What you need to do = In the Hive email thread below, under which ticket did Stamatis add a new set of tests?

Text segment =
┄┄┄┄┄┄
Many thanks to Zoltán for starting this thread and driving the
discussion forward. I am happy to see that many people chimed in and
gave feedback about the suggested changes in HIVE-28483; this is a
good indicator of a healthy community.

Since there were some comments/questions about the behavior in
previous Hive versions, I added a new set of tests under HIVE-27586
[1] to give a better overview of the situation. People who are
interested can give a look.

Personally, I am +0 with the changes in HIVE-28483; I like them but
don't know if all users will.

There is already a clear +1 from Okumin and I sense a general positive
sentiment from Attila and Ayush so I will proceed in merging the PR in
the following days unless the tide changes.

Best,
Stamatis

[1] https://issues.apache.org/jira/browse/HIVE-27586


On Thu, Sep 19, 2024 at 8:43 AM Zoltán Rátkai <zrat...@cloudera.com> wrote:
>
> Hi Okumin,
>
> thank you very much to checking them I appreciate it!
> Now we have information on 5 different DB (MySQL, Oracle, Postgre, Spark, 
> Trino) and  3 different versions of Hive about this topic and as I see only 
> Hive 4.0 works like the No. 1 way.
>
>
> Regards,
>
> Zoltan
>
>
> On Wed, Sep 18, 2024 at 3:53 PM Okumin <m...@okumin.com> wrote:
>>
>> Hi,
>>
>> I put supplementary information in the ticket, such as examples of
>> Hive 2, Hive 3, Spark, Trino, or my research of the ANSI standard.
┄┄┄┄┄┄
Given data =
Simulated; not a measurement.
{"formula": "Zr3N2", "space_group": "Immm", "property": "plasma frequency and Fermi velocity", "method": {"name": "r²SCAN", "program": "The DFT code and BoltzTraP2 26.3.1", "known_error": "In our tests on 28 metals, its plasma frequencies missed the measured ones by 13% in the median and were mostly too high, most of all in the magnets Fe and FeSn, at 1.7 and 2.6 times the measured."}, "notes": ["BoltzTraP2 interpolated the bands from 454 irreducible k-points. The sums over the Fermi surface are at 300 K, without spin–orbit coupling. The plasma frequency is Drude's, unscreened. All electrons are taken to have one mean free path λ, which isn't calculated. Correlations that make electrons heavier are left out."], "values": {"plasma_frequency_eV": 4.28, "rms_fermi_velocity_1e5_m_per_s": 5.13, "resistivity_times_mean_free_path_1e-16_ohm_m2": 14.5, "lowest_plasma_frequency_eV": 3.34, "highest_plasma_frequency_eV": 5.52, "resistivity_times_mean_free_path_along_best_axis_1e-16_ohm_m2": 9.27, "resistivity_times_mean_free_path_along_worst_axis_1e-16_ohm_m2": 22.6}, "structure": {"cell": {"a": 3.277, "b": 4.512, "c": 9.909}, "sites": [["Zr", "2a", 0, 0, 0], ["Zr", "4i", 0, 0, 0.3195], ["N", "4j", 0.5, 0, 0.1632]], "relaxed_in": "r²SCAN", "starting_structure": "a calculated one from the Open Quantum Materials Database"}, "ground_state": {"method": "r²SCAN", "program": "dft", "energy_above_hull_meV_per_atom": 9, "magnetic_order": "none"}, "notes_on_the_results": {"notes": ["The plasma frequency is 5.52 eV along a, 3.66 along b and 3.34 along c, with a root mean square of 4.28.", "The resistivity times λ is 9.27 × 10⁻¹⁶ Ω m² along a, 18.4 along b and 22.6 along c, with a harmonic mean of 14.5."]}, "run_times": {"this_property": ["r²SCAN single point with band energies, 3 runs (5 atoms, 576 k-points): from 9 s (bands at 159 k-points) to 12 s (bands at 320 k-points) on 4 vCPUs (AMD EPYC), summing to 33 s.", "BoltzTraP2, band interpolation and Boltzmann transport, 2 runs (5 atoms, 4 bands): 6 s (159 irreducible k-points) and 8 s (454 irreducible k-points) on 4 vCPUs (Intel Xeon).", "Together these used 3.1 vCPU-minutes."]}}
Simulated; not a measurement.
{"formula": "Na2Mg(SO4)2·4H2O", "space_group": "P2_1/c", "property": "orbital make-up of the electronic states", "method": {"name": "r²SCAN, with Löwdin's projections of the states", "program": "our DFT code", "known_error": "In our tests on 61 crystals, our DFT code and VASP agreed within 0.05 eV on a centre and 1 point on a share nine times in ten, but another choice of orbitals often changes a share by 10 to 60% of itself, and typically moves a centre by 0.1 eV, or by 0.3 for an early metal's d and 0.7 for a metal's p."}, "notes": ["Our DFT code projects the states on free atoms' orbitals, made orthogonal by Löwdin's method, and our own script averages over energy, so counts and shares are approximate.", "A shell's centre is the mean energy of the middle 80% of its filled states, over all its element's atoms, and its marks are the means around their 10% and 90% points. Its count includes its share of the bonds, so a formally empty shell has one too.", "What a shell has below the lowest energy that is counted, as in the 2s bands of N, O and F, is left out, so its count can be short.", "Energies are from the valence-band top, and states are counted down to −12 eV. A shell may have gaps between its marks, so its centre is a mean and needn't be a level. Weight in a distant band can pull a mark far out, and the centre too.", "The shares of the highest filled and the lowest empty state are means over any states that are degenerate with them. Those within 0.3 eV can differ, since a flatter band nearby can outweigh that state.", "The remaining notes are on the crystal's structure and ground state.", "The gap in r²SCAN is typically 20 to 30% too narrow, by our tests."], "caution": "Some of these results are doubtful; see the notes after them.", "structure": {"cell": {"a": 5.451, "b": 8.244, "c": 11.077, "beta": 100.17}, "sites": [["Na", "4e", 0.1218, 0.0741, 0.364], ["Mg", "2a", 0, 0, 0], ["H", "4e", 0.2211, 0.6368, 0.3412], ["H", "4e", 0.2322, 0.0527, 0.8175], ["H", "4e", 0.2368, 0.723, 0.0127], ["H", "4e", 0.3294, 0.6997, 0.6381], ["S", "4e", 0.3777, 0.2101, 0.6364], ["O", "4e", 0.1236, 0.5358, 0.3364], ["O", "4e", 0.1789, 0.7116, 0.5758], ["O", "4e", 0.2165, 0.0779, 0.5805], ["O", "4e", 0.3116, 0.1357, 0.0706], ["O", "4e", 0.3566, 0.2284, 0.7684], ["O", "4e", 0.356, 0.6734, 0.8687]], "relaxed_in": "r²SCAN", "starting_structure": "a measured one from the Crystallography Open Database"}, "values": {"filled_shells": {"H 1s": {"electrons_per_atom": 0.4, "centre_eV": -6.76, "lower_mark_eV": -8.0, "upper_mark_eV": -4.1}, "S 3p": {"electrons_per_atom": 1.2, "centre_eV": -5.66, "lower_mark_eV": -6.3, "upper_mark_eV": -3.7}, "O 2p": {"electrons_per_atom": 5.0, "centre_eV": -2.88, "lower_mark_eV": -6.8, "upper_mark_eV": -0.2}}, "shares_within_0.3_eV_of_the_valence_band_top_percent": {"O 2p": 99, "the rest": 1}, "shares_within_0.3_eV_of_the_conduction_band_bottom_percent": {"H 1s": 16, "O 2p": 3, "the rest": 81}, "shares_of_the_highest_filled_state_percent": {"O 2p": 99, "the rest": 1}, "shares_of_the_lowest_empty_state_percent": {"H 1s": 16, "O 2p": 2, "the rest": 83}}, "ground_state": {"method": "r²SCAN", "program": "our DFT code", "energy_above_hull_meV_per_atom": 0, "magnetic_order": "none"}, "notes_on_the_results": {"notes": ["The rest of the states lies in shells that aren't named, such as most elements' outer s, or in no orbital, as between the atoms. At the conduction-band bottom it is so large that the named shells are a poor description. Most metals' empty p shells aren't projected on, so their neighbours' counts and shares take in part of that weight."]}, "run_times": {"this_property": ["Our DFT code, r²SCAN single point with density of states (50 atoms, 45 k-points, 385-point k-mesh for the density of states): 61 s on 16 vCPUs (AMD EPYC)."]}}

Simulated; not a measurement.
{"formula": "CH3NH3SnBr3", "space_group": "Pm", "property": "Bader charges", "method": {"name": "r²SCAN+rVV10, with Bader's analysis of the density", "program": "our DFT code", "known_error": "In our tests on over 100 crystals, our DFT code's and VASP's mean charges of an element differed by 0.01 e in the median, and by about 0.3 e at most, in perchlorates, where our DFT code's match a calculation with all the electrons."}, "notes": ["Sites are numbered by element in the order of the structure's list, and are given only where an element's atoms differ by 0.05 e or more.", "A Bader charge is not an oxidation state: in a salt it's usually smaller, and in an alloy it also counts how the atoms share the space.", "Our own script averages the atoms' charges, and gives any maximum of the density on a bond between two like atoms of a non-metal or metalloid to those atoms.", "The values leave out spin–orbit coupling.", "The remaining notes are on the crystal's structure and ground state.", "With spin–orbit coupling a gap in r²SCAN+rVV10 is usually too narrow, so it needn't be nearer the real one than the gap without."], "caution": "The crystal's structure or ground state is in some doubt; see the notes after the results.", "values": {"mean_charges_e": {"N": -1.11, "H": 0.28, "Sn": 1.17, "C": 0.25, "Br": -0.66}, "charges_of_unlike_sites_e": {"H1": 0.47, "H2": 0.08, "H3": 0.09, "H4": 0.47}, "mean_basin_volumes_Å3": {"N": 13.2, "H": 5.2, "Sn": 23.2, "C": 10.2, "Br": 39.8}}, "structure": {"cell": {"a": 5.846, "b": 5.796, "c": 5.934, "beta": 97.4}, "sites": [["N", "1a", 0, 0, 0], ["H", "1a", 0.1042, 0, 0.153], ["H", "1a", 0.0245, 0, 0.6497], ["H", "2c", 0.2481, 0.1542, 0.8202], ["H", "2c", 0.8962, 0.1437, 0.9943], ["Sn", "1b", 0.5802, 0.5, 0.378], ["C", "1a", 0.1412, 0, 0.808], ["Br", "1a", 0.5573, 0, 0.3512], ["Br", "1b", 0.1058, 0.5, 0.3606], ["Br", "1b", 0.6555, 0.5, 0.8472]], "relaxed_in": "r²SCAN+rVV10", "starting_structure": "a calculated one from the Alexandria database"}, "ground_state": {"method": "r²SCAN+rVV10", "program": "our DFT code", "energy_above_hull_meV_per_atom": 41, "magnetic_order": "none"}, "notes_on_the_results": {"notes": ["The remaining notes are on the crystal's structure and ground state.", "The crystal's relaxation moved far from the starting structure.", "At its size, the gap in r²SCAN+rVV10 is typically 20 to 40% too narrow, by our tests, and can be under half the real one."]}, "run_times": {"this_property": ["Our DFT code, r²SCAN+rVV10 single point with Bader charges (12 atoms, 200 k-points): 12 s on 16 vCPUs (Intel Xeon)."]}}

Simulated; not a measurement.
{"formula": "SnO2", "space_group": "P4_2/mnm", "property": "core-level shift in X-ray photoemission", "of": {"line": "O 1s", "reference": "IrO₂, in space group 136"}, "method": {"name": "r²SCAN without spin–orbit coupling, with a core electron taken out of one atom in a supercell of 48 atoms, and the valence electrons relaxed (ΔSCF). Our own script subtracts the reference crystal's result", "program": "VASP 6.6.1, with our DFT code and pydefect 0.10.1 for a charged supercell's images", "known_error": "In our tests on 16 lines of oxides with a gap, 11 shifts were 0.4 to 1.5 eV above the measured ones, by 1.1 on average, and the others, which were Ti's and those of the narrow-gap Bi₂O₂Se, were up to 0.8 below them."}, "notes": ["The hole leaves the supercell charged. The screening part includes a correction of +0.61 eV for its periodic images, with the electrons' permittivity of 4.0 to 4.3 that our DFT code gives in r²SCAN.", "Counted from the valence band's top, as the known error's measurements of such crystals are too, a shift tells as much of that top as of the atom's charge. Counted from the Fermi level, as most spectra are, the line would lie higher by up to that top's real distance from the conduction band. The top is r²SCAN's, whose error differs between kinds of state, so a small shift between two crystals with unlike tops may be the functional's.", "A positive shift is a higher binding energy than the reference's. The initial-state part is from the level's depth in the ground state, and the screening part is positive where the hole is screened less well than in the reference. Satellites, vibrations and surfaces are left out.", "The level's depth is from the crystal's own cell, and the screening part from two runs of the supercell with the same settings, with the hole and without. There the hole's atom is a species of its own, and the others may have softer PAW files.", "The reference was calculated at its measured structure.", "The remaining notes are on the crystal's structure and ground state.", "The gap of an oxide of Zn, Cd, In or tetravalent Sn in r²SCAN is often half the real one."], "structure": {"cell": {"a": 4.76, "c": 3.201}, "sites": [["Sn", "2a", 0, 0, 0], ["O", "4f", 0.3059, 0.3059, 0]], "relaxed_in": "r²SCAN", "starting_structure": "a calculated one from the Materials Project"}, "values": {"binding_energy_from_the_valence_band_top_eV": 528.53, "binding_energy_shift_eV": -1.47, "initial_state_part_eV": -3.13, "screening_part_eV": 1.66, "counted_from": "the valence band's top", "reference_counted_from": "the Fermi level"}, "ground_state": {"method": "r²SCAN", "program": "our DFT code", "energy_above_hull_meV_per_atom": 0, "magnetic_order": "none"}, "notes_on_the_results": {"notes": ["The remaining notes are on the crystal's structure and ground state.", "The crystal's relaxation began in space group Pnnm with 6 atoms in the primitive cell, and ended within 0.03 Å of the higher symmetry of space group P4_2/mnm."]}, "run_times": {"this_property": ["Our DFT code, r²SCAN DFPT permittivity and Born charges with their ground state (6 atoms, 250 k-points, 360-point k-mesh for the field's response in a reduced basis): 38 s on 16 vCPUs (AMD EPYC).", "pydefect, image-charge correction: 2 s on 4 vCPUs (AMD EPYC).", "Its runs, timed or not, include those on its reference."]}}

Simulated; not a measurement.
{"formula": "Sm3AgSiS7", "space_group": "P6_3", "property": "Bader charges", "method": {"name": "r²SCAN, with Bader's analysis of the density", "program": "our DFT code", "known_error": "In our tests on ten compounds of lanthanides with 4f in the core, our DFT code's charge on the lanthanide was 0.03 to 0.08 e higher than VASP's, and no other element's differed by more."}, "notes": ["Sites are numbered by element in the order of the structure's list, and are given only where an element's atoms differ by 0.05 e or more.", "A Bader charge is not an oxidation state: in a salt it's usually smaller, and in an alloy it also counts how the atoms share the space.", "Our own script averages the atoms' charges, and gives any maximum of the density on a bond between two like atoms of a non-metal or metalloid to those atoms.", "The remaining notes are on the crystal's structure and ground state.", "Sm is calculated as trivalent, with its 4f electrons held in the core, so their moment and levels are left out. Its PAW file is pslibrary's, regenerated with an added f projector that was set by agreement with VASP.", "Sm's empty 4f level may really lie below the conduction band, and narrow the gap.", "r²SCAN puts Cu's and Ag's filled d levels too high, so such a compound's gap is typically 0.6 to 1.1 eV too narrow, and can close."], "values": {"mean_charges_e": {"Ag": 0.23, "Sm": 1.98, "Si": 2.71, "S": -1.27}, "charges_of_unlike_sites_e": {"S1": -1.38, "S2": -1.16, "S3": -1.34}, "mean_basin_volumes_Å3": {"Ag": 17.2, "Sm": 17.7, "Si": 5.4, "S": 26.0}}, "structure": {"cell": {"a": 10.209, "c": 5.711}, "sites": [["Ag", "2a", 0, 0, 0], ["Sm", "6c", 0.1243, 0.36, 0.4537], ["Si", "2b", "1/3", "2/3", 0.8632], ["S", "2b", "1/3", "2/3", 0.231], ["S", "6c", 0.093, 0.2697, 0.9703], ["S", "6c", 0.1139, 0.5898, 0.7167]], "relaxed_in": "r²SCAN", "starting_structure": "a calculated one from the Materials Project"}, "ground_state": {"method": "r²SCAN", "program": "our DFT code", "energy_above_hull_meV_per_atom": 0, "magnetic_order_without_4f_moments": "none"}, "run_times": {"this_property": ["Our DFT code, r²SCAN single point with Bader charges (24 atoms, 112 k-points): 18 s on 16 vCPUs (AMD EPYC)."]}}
┄┄┄┄┄┄
Task answer = Under HIVE-27586.